TASK DIRECTIONS: Each entry is to be output as written, so that none is missing.

Stored data:
=== Begin Enclosure ===
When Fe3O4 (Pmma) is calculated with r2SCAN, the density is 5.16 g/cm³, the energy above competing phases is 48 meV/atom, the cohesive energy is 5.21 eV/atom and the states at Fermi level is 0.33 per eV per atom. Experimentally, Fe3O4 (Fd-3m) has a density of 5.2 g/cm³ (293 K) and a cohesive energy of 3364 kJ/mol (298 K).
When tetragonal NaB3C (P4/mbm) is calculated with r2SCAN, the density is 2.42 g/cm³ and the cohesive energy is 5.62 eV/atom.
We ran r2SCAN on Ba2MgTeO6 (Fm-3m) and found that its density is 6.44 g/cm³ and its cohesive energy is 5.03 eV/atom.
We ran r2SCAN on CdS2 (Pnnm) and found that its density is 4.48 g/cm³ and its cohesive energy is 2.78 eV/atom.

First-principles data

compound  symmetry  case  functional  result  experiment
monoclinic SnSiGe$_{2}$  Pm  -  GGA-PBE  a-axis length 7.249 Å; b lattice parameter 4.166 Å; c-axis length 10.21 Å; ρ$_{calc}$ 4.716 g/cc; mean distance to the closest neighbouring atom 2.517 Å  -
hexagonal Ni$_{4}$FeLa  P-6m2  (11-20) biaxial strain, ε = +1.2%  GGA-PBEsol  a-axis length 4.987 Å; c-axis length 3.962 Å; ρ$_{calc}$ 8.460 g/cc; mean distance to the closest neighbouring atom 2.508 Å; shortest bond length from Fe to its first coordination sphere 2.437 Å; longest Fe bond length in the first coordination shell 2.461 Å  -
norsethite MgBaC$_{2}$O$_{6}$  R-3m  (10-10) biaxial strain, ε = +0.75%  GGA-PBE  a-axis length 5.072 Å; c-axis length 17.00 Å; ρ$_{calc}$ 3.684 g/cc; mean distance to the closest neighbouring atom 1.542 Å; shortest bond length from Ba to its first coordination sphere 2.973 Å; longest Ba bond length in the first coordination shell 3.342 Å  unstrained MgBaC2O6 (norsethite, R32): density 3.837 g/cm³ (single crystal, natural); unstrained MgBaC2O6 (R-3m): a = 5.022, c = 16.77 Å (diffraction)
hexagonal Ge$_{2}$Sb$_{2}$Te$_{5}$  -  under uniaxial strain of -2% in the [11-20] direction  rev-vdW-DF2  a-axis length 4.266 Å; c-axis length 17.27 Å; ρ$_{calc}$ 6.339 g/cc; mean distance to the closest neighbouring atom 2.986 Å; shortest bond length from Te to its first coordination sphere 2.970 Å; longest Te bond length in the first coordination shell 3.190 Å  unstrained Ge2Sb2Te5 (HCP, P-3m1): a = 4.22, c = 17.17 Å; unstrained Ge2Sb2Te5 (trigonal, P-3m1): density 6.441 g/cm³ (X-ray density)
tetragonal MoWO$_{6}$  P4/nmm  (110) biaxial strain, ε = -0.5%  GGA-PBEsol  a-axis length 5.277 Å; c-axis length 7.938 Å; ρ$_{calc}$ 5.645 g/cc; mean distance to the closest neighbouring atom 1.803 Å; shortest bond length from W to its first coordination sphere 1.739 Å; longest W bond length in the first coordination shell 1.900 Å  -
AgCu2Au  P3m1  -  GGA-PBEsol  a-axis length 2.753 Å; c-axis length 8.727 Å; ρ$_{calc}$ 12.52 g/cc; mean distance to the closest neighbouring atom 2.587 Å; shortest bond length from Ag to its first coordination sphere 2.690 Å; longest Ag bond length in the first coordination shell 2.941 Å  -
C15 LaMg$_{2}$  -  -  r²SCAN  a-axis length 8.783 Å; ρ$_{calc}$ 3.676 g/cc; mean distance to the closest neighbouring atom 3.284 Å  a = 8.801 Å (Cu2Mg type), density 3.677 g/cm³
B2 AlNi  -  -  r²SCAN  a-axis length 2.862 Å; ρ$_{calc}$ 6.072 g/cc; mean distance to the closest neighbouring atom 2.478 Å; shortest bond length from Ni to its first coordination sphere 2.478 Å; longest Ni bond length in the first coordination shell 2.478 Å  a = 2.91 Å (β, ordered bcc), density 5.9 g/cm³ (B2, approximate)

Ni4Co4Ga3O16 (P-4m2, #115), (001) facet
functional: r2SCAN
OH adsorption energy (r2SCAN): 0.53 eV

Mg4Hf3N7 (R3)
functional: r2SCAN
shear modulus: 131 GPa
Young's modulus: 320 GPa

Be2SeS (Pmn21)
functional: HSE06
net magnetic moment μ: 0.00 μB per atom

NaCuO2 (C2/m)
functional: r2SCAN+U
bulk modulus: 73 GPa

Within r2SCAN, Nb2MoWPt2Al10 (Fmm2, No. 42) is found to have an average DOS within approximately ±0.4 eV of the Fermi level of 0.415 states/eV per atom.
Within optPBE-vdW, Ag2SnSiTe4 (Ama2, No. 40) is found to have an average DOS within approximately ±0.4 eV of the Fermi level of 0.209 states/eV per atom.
=== End Enclosure ===
TASK SOLUTION:
When Fe3O4 (Pmma) is calculated with r2SCAN, the density is 5.16 g/cm³, the energy above competing phases is 48 meV/atom, the cohesive energy is 5.21 eV/atom and the states at Fermi level is 0.33 per eV per atom. Experimentally, Fe3O4 (Fd-3m) has a density of 5.2 g/cm³ (293 K) and a cohesive energy of 3364 kJ/mol (298 K).
When tetragonal NaB3C (P4/mbm) is calculated with r2SCAN, the density is 2.42 g/cm³ and the cohesive energy is 5.62 eV/atom.
We ran r2SCAN on Ba2MgTeO6 (Fm-3m) and found that its density is 6.44 g/cm³ and its cohesive energy is 5.03 eV/atom.
We ran r2SCAN on CdS2 (Pnnm) and found that its density is 4.48 g/cm³ and its cohesive energy is 2.78 eV/atom.

First-principles data

compound  symmetry  case  functional  result  experiment
monoclinic SnSiGe$_{2}$  Pm  -  GGA-PBE  a-axis length 7.249 Å; b lattice parameter 4.166 Å; c-axis length 10.21 Å; ρ$_{calc}$ 4.716 g/cc; mean distance to the closest neighbouring atom 2.517 Å  -
hexagonal Ni$_{4}$FeLa  P-6m2  (11-20) biaxial strain, ε = +1.2%  GGA-PBEsol  a-axis length 4.987 Å; c-axis length 3.962 Å; ρ$_{calc}$ 8.460 g/cc; mean distance to the closest neighbouring atom 2.508 Å; shortest bond length from Fe to its first coordination sphere 2.437 Å; longest Fe bond length in the first coordination shell 2.461 Å  -
norsethite MgBaC$_{2}$O$_{6}$  R-3m  (10-10) biaxial strain, ε = +0.75%  GGA-PBE  a-axis length 5.072 Å; c-axis length 17.00 Å; ρ$_{calc}$ 3.684 g/cc; mean distance to the closest neighbouring atom 1.542 Å; shortest bond length from Ba to its first coordination sphere 2.973 Å; longest Ba bond length in the first coordination shell 3.342 Å  unstrained MgBaC2O6 (norsethite, R32): density 3.837 g/cm³ (single crystal, natural); unstrained MgBaC2O6 (R-3m): a = 5.022, c = 16.77 Å (diffraction)
hexagonal Ge$_{2}$Sb$_{2}$Te$_{5}$  -  under uniaxial strain of -2% in the [11-20] direction  rev-vdW-DF2  a-axis length 4.266 Å; c-axis length 17.27 Å; ρ$_{calc}$ 6.339 g/cc; mean distance to the closest neighbouring atom 2.986 Å; shortest bond length from Te to its first coordination sphere 2.970 Å; longest Te bond length in the first coordination shell 3.190 Å  unstrained Ge2Sb2Te5 (HCP, P-3m1): a = 4.22, c = 17.17 Å; unstrained Ge2Sb2Te5 (trigonal, P-3m1): density 6.441 g/cm³ (X-ray density)
tetragonal MoWO$_{6}$  P4/nmm  (110) biaxial strain, ε = -0.5%  GGA-PBEsol  a-axis length 5.277 Å; c-axis length 7.938 Å; ρ$_{calc}$ 5.645 g/cc; mean distance to the closest neighbouring atom 1.803 Å; shortest bond length from W to its first coordination sphere 1.739 Å; longest W bond length in the first coordination shell 1.900 Å  -
AgCu2Au  P3m1  -  GGA-PBEsol  a-axis length 2.753 Å; c-axis length 8.727 Å; ρ$_{calc}$ 12.52 g/cc; mean distance to the closest neighbouring atom 2.587 Å; shortest bond length from Ag to its first coordination sphere 2.690 Å; longest Ag bond length in the first coordination shell 2.941 Å  -
C15 LaMg$_{2}$  -  -  r²SCAN  a-axis length 8.783 Å; ρ$_{calc}$ 3.676 g/cc; mean distance to the closest neighbouring atom 3.284 Å  a = 8.801 Å (Cu2Mg type), density 3.677 g/cm³
B2 AlNi  -  -  r²SCAN  a-axis length 2.862 Å; ρ$_{calc}$ 6.072 g/cc; mean distance to the closest neighbouring atom 2.478 Å; shortest bond length from Ni to its first coordination sphere 2.478 Å; longest Ni bond length in the first coordination shell 2.478 Å  a = 2.91 Å (β, ordered bcc), density 5.9 g/cm³ (B2, approximate)

Ni4Co4Ga3O16 (P-4m2, #115), (001) facet
functional: r2SCAN
OH adsorption energy (r2SCAN): 0.53 eV

Mg4Hf3N7 (R3)
functional: r2SCAN
shear modulus: 131 GPa
Young's modulus: 320 GPa

Be2SeS (Pmn21)
functional: HSE06
net magnetic moment μ: 0.00 μB per atom

NaCuO2 (C2/m)
functional: r2SCAN+U
bulk modulus: 73 GPa

Within r2SCAN, Nb2MoWPt2Al10 (Fmm2, No. 42) is found to have an average DOS within approximately ±0.4 eV of the Fermi level of 0.415 states/eV per atom.
Within optPBE-vdW, Ag2SnSiTe4 (Ama2, No. 40) is found to have an average DOS within approximately ±0.4 eV of the Fermi level of 0.209 states/eV per atom.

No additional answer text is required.